Not only are Republicans incensed that these men sided with their constituents; they both have a history of engaging in social activism.

For example, Jones led the successful effort to have a bust of Nathan Bedford Forrest, a Confederate general and Klansman, removed from the State Capitol. He also led a 61-day protest for racial justice after George Floyd’s public execution.

Pearson led the successful effort to stop a pipeline from running through an historic Black neighborhood in Memphis.

To underscore the disingenuousness of the expulsions, Tennessee hasn’t ousted multiple legislators in one session since 1866. At that point, the state was battling over citizenship rights for formerly enslaved African Americans.

According to Carrie Russell, who is a senior lecturer at Vanderbilt University, the legislature ousted six members due to “the contempt of the authority of (the) House.”

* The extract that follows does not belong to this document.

"Y's_neighbours_Å": "Al 2.62, Al 2.66, Al 2.72", "other_bonds_changed": {"made": {"Al–Br(Y)": 2, "Al–O": 1}}, "gap_at_Γ_eV": {"r²SCAN+rVV10": 4.36, "PBE0-D3(BJ)": 6.04}}, "atoms_about_M_in_the_products_Å": "Al(M) 0.00 0.00 0.00; O -0.10 1.23 -1.27; O -1.09 0.96 1.02; O 1.44 -0.21 1.03; O(X) -0.53 -1.71 0.46; H(H) 0.07 -2.25 -0.08; Br(Y) 1.23 -1.27 -1.94; Al -1.49 2.55 0.43; Al 1.16 -1.43 2.36; Al -1.52 -2.55 1.79; O -1.80 -1.15 2.80; O 0.01 -2.86 2.72; O -1.12 -2.95 -2.51; O -2.53 -3.11 -0.55; Al -1.05 -4.10 -1.09; O 0.79 -4.29 -1.15; O 3.21 0.32 -3.36; Al 0.02 -2.77 -3.86; Al 2.31 -3.71 -2.02; O -0.75 -4.71 0.69; O 1.58 -3.65 -3.73", "rates": {"25 °C": {"free_energy_of_reaction_eV": 0.8}, "400 °C": {"free_energy_of_reaction_eV": 1.41}, "900 °C": {"free_energy_of_reaction_eV": 2.19}}}}], "run_times": ["r²SCAN+rVV10 relaxation of the film alone, in VASP, 3 runs (110 atoms): 119 to 205 s each on 16 vCPUs (AMD EPYC, Intel Xeon).", "a search for the reaction's paths with the learned potential PET-MAD and D3(BJ), 3 runs (112 atoms): 8,827 to 10,345 s each on 8 vCPUs (AMD EPYC, Intel Xeon).", "r²SCAN+rVV10 search for the saddle and its two sides, in VASP, with the learned potential PET-MAD choosing the steps, 6 runs (112 atoms): 289 to 8,072 s each on 16 vCPUs (AMD EPYC, Intel Xeon).", "r²SCAN+rVV10 relaxation of the products, in VASP, with the learned potential PET-MAD choosing the steps, 6 runs (112 atoms): 124 to 249 s each on 16 vCPUs (AMD EPYC, Intel Xeon).", "single points in r²SCAN+rVV10, then rev-vdW-DF2, then r²SCAN, then PBE0-D3(BJ), in VASP, 12 runs (2 to 112 atoms): 338 to 1,519 s each on 16 vCPUs (AMD EPYC, Intel Xeon).", "r²SCAN+rVV10 vibrations of the reacting atoms, by finite differences, in VASP, 14 runs (110 to 112 atoms): 412 to 1,017 s each on 16 vCPUs (AMD EPYC, Intel Xeon).", "r²SCAN+rVV10 single points with no spin, opposed spins and as a triplet, in VASP, 7 runs (112 atoms): 354 to 559 s each on 16 vCPUs (AMD EPYC, Intel Xeon).", "r²SCAN+rVV10 relaxation of the film once the gas is taken out, in VASP, with the learned potential PET-MAD choosing the steps, 6 runs (110 atoms): 230 to 396 s each on 16 vCPUs (AMD EPYC, Intel Xeon).", "r²SCAN+rVV10 relaxation and vibrations of the free gas, in VASP (2 atoms): 370 s on 16 vCPUs (AMD EPYC)."]}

Today, there is a great deal of contempt due to the fact that urban areas tend to be democratic strongholds, even in “red” states like Tennessee. Jones represents Nashville; Pearson represents Memphis. Both are generally “blue” cities.

Fortunately, Jones was sworn back in this past Tuesday at the State Capital after his City Council unanimously reinstated him. He immediately promised to file gun control legislation. (Pearson appears to be on the verge of being similarly reinstated by Memphis’ City Council as of this writing.) These are partial victories; both men will face a special election to be reinstated full-time.

The name Justin might be translated as “just”, “upright”, or “righteous”. The appellation is appropriate for both Pearson and Jones. In concert with their constituents, these men were kicked out of the Tennessee House for ensuring that the First Amendment isn’t simply a set of words on an old piece of paper.

They are just. They are upright. They are righteous.
When people of color criticize the “Founding Fathers” for engaging in human trafficking (aka slavery), we are told to “consider the time.”

We are encouraged to give a pass to people who are long dead because “that’s just how things were back then.”

What about today? In Tennessee, as elsewhere, we frequently see different consequences for people of different races. Speaker Cameron Sexton himself admits that it is common for House members to break the House’s rules.

Those violations don’t lead to expulsions. Yet, here we are. Welcome to Jim Crow 2023.
Tennessee’s state slogan is: “Tennessee – America at its best”. If that statement is valid, one wonders what America is like at its worst.